One among the infants was a tiny figure, squat into a seated position, its jaws opened into a permanent prenatal gasp. With a body that could fit in my hand, it was boasted as the world's smallest mummy, drawn from the distended belly of the mother standing in the tall case at the room corner. She stood naked except for a pair of musty socks, and not a hair hung from her domed head. Her mouth was twisted into a chunky grin, as if she'd at last retired with the joy of a mouth full of scrumptious chocolate. I was then urging for chocolate.
The deceased surrounded me, their gaze often turned through the glass toward me as I zigzagged through their chthonic labyrinth. And yet this was what I had come to see: death. It was death that made these men surrender their vitality, leaving their bodies to altogether new transformations, corroding flesh and bone into sculptures of individual beauty and contemplative quietude. I was looking at death in its literal bareness. And it was death through which I must pass, even if for just the occasion, if I would navigate this underworld. Were the dead to see me as fellow decedent than wayward intruder, perhaps they would allow me passage. Perhaps they would lend me insight.
Thus I crossed the chambers with the silence of a surreptitious revenant. I meditated on what such a state would entail: no pulse, no breath, no family, no sunlight, nothing but the will to exist, occasionally sustained with a drooling gulp of warm red. How would I find structure in such a permanent threshold between life and death, or had I the courage to accept a reality without it? To become a vampire: such a world of unbridled, undiscovered, uncounted possibilities terrified me, far more than any of the half-decaying deformities around me. Yet not enough to pose as one for a few self-portraits.

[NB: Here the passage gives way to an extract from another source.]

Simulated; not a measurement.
{"formula": "MnPdSb", "space_group": "F-43m", "property": "optical response and colour of a metal", "method": {"name": "r²SCAN", "program": "dft", "known_error": "In our tests on 21 metals, its reflectance near 633 nm missed the measured one by 4 percentage points in the median, but by 19 to 28 in copper, TiN and AuAl₂, and in an earlier test by 38 in VN."}, "notes": ["The spectrum is that of independent particles, without local fields or spin–orbit coupling. The free electrons' damping isn't calculated, but taken as 0.1 eV. The transitions between bands are smeared by 0.1 eV, and their lifetimes, which would smooth peaks and dips, are left out.", "A reflectance is a flat surface's at normal incidence, and the colour is that of its mirror reflection in daylight. They and ε are means over polarisations. The film is free-standing and has that mean ε, and the sunlight is AM1.5G. The sphere is far smaller than the wavelength, and a value for a range is a mean over photon energy. The dip is the lowest clear local minimum from 390 to 750 nm, and its place is only rough.", "These are the figures of the magnetic order that is given, and can change much with that order. The plasma energy and colour can be far off if the moments are false.", "The lowest plasmon is taken as the first energy at which ε₁ rises through zero with an ε₂ under 2, or under 5 if that zero is sharp. The strongest peak of energy loss can lie far higher. Over 8 eV ε₁ often grazes zero, so the plasmon can be many eV wide, and another zero could have counted. Its energy hasn't been tested against measurement.", "The remaining notes are on the crystal's structure and ground state.", "r²SCAN can give a metal moments that are too large, or that the real one lacks, and can choose the wrong order.", "r²SCAN's large moments on Mn made several metals' volumes over 5% too large in our tests."], "caution": "The crystal's structure or ground state is in some doubt; see the notes after the results.", "values": {"unscreened_plasma_energy_of_free_electrons_eV": 5.58, "lowest_plasmon_eV": 14.4, "interband_onset_eV": null, "reflectance_percent": {"450 nm": 39, "550 nm": 32, "633 nm": 27, "650 nm": 25}, "permittivity_at_633_nm": {"ε1": 4.6, "ε2": 5.9}, "dip_in_reflectance": {"wavelength_nm": 690, "reflectance_percent": 24}, "interband_ε2": {"0.5 eV": 19, "0.75 eV": 21, "1 eV": 7.2, "1.25 eV": 3.5, "1.5 eV": 3.1, "2 eV": 5.8, "3 eV": 13, "5 eV": 9.4}, "colour_CIELAB": {"L*": 63, "a*": -1, "b*": -9, "C*": 9}, "sunlight_absorbed_by_an_opaque_piece_percent": 48, "daylight_through_a_10_nm_film_percent": 47, "absorption_of_a_small_sphere_in_water_um2_per_um3": {"400 to 700 nm": 13, "700 to 1350 nm": 16}, "mean_interband_ε2_from_800_to_2500_nm": 10}, "structure": {"cell": {"a": 6.206}, "sites": [["Mn", "4a", 0, 0, 0], ["Pd", "4c", 0.25, 0.25, 0.25], ["Sb", "4b", 0.5, 0.5, 0.5]], "relaxed_in": "r²SCAN", "starting_structure": "a calculated one from the Alexandria database"}, "ground_state": {"method": "r²SCAN", "program": "dft", "energy_above_hull_meV_per_atom": 0, "magnetic_order": "ferromagnetic"}, "notes_on_the_results": {"notes": ["The mean ε₁ first rises through zero at 1.66 eV, but with an ε₂ of 4.3 that is too damped to count as a plasmon. With such a loss a zero counts only if its width is under a fifth of its energy, and this one's width is 0.42 eV. The lowest zero that is sharp, or has little loss, is the plasmon at 14.40 eV.", "Up to 8 eV, the mean ε₂ of the transitions between bands has local peaks of 23 at 0.6 eV, 15 at 3.6 eV and 9.5 at 5.2 eV. It is already over 1 at 0.3 eV, the lowest energy that is looked at, so no onset is given. A clear window, in which it stays under 1 just above the plasmon, is looked for only where the plasmon lies under 5 eV.", "Between 0.5 and 5 eV, a small sphere of it in water absorbs with its most prominent peak at 1.51 eV, where its cross-section for each volume is 40 μm² per μm³ and ε is −3.5 + 4.0i. The sphere's plasmon needs ε₁ near −3.5 and a small ε₂.", "The remaining notes are on the crystal's structure and ground state.", "Learned potentials relaxed some other structures of this formula and put them higher, and DFT didn't calculate them, so one may still be lower."]}, "run_times": {"this_property": ["r²SCAN single point with independent-particle optics (3 atoms, 15×15×15 k-mesh, 55 bands, k·p interpolation between the k-points, spin-polarised): 68 s on 4 vCPUs (AMD EPYC)."]}}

I traversed the museum for two hours as I pondered and photographed about. A floral bouquet and the statuette of a local Virgin stood at the corner of the last turn before the exit, a combed rotating door flanked by a slender section of wrought-iron fence. The last daylight, carried by wisps of cumulus, seeped through their spaces as I emerged from the dim necropolis. The sun was itself sinking into the western gate to the underworld whence I was leaving. Hopeful vendors immediately past the exit were selling museum mementos, including miniature mummies shaped from pulled taffy. No thanks. I have already tasted quietus.
In the plunging blue dusk I explored downtown Guanajuato until it no longer gave good photography. The continually stopping buses dragged me back to the Irapuato station and finally Querétaro, whence I rode a taxi to Abuela's house within the hour before midnight. I silently thanked my Guanajuato hosts in repose for allowing me to enter their home. Now sleep well. I shall see you again.